No, I felt like this is what I have  to do. I felt like I was made for it. It came naturally, and hopefully it will continue to. I never studied or went to any classes or anything like that, but it’s been a learning and growing process.

Do you have long-term plans for your career?
No. That’s too exhausting. If five years from now I’m still doing this and still happy, that’s all I want.

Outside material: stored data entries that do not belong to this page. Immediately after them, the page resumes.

Estimates from a network trained on simulations for known or invented materials (not first-principles results)

| crystal | theory | Gibbs free energy of grain boundary segregation [eV] |
|---|---|---|
| Ru-doped Mo at 900 K | ML-r2SCAN | -0.92 |
| Ca-doped Al at 650 K | ML-r2SCAN | -1.08 |
| Br in Ag at 800 K | ML-r2SCAN | -0.50 |
| Be-doped Au at 500 K | ML-r2SCAN | -0.52 |
| P-doped Cu at 900 K | ML-r2SCAN | -0.83 |
| Ba-doped Ir at 600 K | ML-r2SCAN | -2.68 |
| I-doped Cu at 600 K | ML-r2SCAN | -1.28 |
| Na-doped Mo at 750 K | ML-r2SCAN | -1.13 |
| Sr-doped Pd at 750 K | ML-r2SCAN | -1.02 |
| Hg-doped Ta at 900 K | ML-r2SCAN | -0.48 |
| Sr in Cu at 400 K | ML-r2SCAN | -2.00 |
| Te-doped Ni at 850 K | ML-r2SCAN | -0.92 |
| Zr-doped Al at 700 K | ML-r2SCAN | -0.43 |
| Se-doped Ni at 500 K | ML-r2SCAN | -0.93 |
| Mg-doped Ru at 650 K | ML-r2SCAN | -0.57 |
| Ta-doped Pd at 450 K | ML-r2SCAN | -0.07 |
| V-doped Rh at 900 K | ML-r2SCAN | -0.12 |
| Ru-doped Ni at 800 K | ML-r2SCAN | -0.23 |
| Ti in Rh at 550 K | ML-r2SCAN | -0.16 |
| Ga in Co at 600 K | ML-r2SCAN | -0.20 |
| Cd-doped Pt at 850 K | ML-r2SCAN | -0.18 |
| Cr-doped Mo at 500 K | ML-r2SCAN | -0.43 |
| zinc in hexagonal close-packed cobalt at 800 K | ML-r2SCAN | -0.13 |
| Li-doped Ag at 750 K | ML-r2SCAN | -0.09 |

crystal & symmetry & system & functional & result \\
\hline
Ir5Sn6Bi & I4mm & - & ML-DFT (r2SCAN) & unscreened plasma frequency ωp from the r²SCAN functional 1.56 eV \\
bismuth (Bi) & R-3m & single tin impurity atom & ML-r2SCAN+rVV10 & enthalpy of dissolution of the solute from its elemental form 0.24 eV \\
AlU4N3 & P63/mmc & - & ML-r2SCAN+rVV10 & G 78 GPa \\
RuC3IBr3N4O4 & Pmna & - & ML-r2SCAN+rVV10 & K0 12.8 GPa \\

Q: What does ML-r²SCAN+rVV10 give for C$_{18}$H$_{22}$I$_4$N$_{10}$O$_3$Re$_2$ (C2/m)?
A: The distance to the next valence band is 0.023 eV.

Approximate values from a learned model for known or invented materials (not simulated directly):

We ran ML-HSE06 + SOC on In0.1875Al0.125Ga0.6875As0.8125P0.1875/Al0.875Ga0.125As0.6875Sb0.3125 on GaAs0.1875P0.8125(001) (remark: this method failed a lab check) and found that its VBO (In0.1875Al0.125Ga0.6875As0.8125P0.1875 relative to Al0.875Ga0.125As0.6875Sb0.3125) is -0.21 eV.
When Fr2PtH6 (space group Fm-3m, cubic) is calculated with ML-hybrid DFT (HSE06), the high-frequency relative permittivity is 2.85.
We ran ML-DD-RSH-CAM on Sb at the Pb position (Sb_{Pb}) in palmierite (potassium lead sulfate) (remark: further charges may be stable) and found that its (+/0) donor level above the valence band is 5.09 eV.
When Li6Zr2O7 (space group P-421m) is calculated with ML-DFT (r2SCAN), the electron effective mass m* is 1.03 mₑ.
We ran ML-r²SCAN with hybrid band edges on the amorphous Si0.8Hf0.2O1.71N0.19–InGaAs2 interface (remark: a learned potential made the glass; this method failed a lab check) and found that its conduction band offset (CBO, Si0.8Hf0.2O1.71N0.19 relative to InGaAs2) is 4.15 eV.
We ran ML-HSE06 + SOC on Al0.8125Ga0.1875N/In0.25Al0.3125Ga0.4375N on GaN(0001) (remark: this method failed a lab check) and found that its VBO (Al0.8125Ga0.1875N relative to In0.25Al0.3125Ga0.4375N) is -0.51 eV.
When glassy Si0.74Zr0.26O2 is calculated with ML-r²SCAN with HSE06's shift (remark: a learned potential made the glass; this method failed a lab check), the predicted Tauc gap is 5.94 eV.
We ran ML-r²SCAN+rVV10 on PbLi3Se3 (space group P6_3/mmc, hexagonal) and found that its predicted VBM–CBM gap is 0.00 eV.
We ran ML-hybrid DFT (HSE06) on the Ba3Er6TiO14 (20-21) surface (space group P-6m2, hexagonal) (from the bulk band edges) (remark: 4f levels left out) and found that its ionization potential is 5.50 eV.
When V3Ga2FeO12 (space group P2_1, monoclinic) is calculated with ML-HSEsol, the total (electronic + ionic) dielectric constant is 11.0.
When Sr6MgRhN6 (space group I-42m) is calculated with ML-DFT (r2SCAN), the rigidity modulus is 39.1 GPa.
We ran ML-DFT (r2SCAN) on Zr3CuN (space group Pm-3m, cubic) (remark: without LO-TO splitting) and found that its maximum zone-center phonon frequency (no LO-TO splitting) is 525 cm⁻¹.
We ran ML-DFT (r2SCAN) on K2ScSi4SnNO11 (space group P-1) and found that its electron effective mass m* is 0.57 mₑ.
We ran ML-DFT (r2SCAN) on W3Hf on top of amorphous Al2O3, with 4.5 O/nm² at the interface (remark: a learned potential made the glass) and found that its work of separation with slabs frozen at the interface geometry is 2.62 J m-2.
When the zirconium monobromide (0001) surface (space group R-3m, rhombohedral) is calculated with ML-r²SCAN+D4, the work function Φ is 3.71 eV.
We ran ML-r²SCAN+rVV10 with HSE06 band edges on monolayer WSi2N4 on Cu(110) (remark: this method failed a lab check) and found that its n-type Schottky barrier height is 0.46 eV.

A fitted model's guesses for known or invented materials (not first-principles results).

Fm-3m LaS(100) on P63mc InN(11-20), fit 4; ML-r²SCAN+rVV10 with HSE06 band edges (remark: this method failed a lab check); n-type barrier height: -0.85 eV
1T'-MoTe<sub>2</sub> (001) contact on silver indium sulfide (101); ML-r²SCAN+rVV10 with HSE06 band edges (remark: this method failed a lab check); n-type barrier height: 0.42 eV
titanium (10-11) contact on Bi<sub>2</sub>OTe<sub>2</sub> (001) [P4/nmm]; ML-r²SCAN+rVV10 with HSE06 band edges (remark: this method failed a lab check); n-type barrier height: -0.46 eV
dimolybdenum carbide (010) contact on cadmium diarsenide (100); ML-r²SCAN+rVV10 with HSE06 band edges (remark: this method failed a lab check); n-type barrier height: 0.14 eV
LaPd<sub>3</sub> (111) contact on cadmium chloride (0001); ML-r²SCAN+rVV10 with HSE06 band edges (remark: this method failed a lab check); n-type barrier height: 0.17 eV
dinickel silicide (001) contact on lead zirconate (001); ML-r²SCAN+rVV10 with HSE06 band edges (remark: this method failed a lab check); n-type barrier height: 0.82 eV
I4/mmm TiH2(101) on P-3m1 CaMg2As2(0001); ML-r²SCAN+rVV10 with HSE06 band edges (remark: this method failed a lab check); n-type barrier height: 0.86 eV
P63/mmc Os(10-11) on Fm-3m CdF2(111); ML-r²SCAN+rVV10 with HSE06 band edges (remark: this method failed a lab check); n-type barrier height: 0.73 eV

melt-quenched amorphous Hf-H-N-Nb (28 at.% H, 22 at.% N and 6 at.% Nb, balance Hf, 2.345 g/cc)
functional: ML-r²SCAN
remark: a learned potential made the glass
zero-frequency dielectric constant: 16.9

ZnB2F8 (P1, #1)
functional: ML-r2SCAN+rVV10
me*: 0.77 m₀

MnSc7Br12 (R-3, #148)
functional: ML-r²SCAN
rigidity modulus: 15.8 GPa

AgRhAsO6 (P-31c)
functional: ML-r²SCAN
unscreened plasma frequency: 1.28 eV

TlAgSe(001) surface (Pnma, #62), from the bulk band edges
functional: ML-HSE06
IP: 4.31 eV

ZrGe2/CdZnTe2(110) Schottky junction
functional: ML-r²SCAN
interfacial energy γ: 0.57 J/m^2

Sb3Zr/amorphous Al2O3 stack
functional: ML-r²SCAN
remark: a learned potential made the glass
unrelaxed work of separation: 0.49 J/m^2

barium monoaluminate (P21/m, #11)
functional: ML-r²SCAN
high-frequency relative permittivity: 3.22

Learned estimates of DFT results for materials that may not exist:

With ML-r²SCAN, we obtain for Ba2YRhO6 [No. 225] a predicted E_gap of 0.00 eV.
Calculations on Ca vacancy in CaPtSiO5 [Pbam] (in the growth that favours it most) with ML-r2SCAN with HSE06 band edges (remark: further charges may be stable) yield a defect formation energy with EF halfway between the VBM and CBM of 1.38 eV.
Calculations on As3PO10 [No. 15] with ML-r2SCAN+U yield a bulk modulus of 98 GPa.
With ML-r²SCAN, we obtain for GaN (10-10) covered by TaSn2 a specific interface energy γi of 1.35 J/m2.
Calculations on ScO(NO3) [No. 79] with ML-r2SCAN+rVV10 yield an E_form of -1.71 eV per atom.
Calculations on a fcc Pt (110)/orthorhombic VB (001) junction with ML-r2SCAN+rVV10 (remark: this method failed a lab check) yield a separation work of 5.38 J/m2.
Calculations on glassy Se0.41Ge0.22Te0.2Si0.17 with an ML model of a learned potential yield a density of 4.09 g/cm³.
With ML-r2SCAN+rVV10, without spin-orbit coupling, averaged at 300 K, over all directions, we obtain for In2SbTe2 [Cm] a mean hole effective mass mh* of 0.51 m0.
ML-r2SCAN predicts that Al₂B₈MgNi₂V (Cmmm) has a K_0 of 209 GPa.
ML-r²SCAN+D4 gives Lu₂O₁₃Pb₅ (P1̄) a K_0 of 136 GPa.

Machine-learning estimates (not calculations)

When Fm-3m Au(100) on F-43m AlP(110) is calculated with ML-r²SCAN+rVV10 with HSE06 band edges (remark: this method failed a lab check), the Schottky barrier to the conduction band is 0.93 eV. We ran ML-r²SCAN+rVV10 with HSE06 band edges on Cu (111) on SrCuAs (0001) (remark: this method failed a lab check) and found that its Schottky barrier to the conduction band is 0.86 eV.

Q: What does ML-HSE06 give for NaFe₂F₆ (space group P4₂nm)?
A: The estimated direct band gap is 1.87 eV.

Estimates, from a fitted model

Columns: ML-estimated heat conductivity [W/(m K)]; ML-estimated volume per atom [Å³ per atom]
Sb2PtS6: 5.6, 21.7
In₁.₉Mo₆Te₀.₆Se₅.₄: 2.10, 22.2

Apart from your stint on “The Bill Engvall Show,” people know you as a serious indie actress. But coming off “Winter’s Bone,” you did a very glamorous photo shoot in Esquire that got a lot of attention, and then you signed on to make “X-Men,” which was kind of a seismic shift in your career approach. Are you deliberately working to change perceptions?
Yes and no. It was a seismic move, and it did change people’s perceptions. But the truth is, I can’t do as many indies as I want and do as many studios as I want, but I can do a studio and do as many indies as I want. Do you know what I mean?

Wellll ….
[pause] Let me try again. I have a cold so I’m not thinking clearly. Basically, I’m always going to be able to do the little movies that I love. And it was time to move to a studio and do a bigger movie. I do love “X-Men,” I loved the script, I think Matthew Vaughan is a fantastic director, James McAvoy is one of my favorite actors, and Michael Fassbender as well. I was the right move.

I saw an older interview where you railed against the major studios and said you’d lost patience with them.
Well, yeah. I had read a lot of crappy studio scripts when I said that. But that’ll teach me to never say never. Again, this is a total learning process, and I didn’t know what I was talking about.

It became big news on the Internet the other day when you mentioned that you’re only blue in 10 percent of the movie.
Yeah. My publicist said, “Don’t say that today.” But it’s true, I’m not really blue for that much of the movie. I just don't know why that one quote took over the world.

That blue bodypaint can be pretty eye-catching …
Well, it’s still there. Just not as much.

The movie is an X-Men origin story?
Yeah. It’s a prequel about the founding of the school. And it’s set in the ‘60s, so it’s fun to wear those clothes.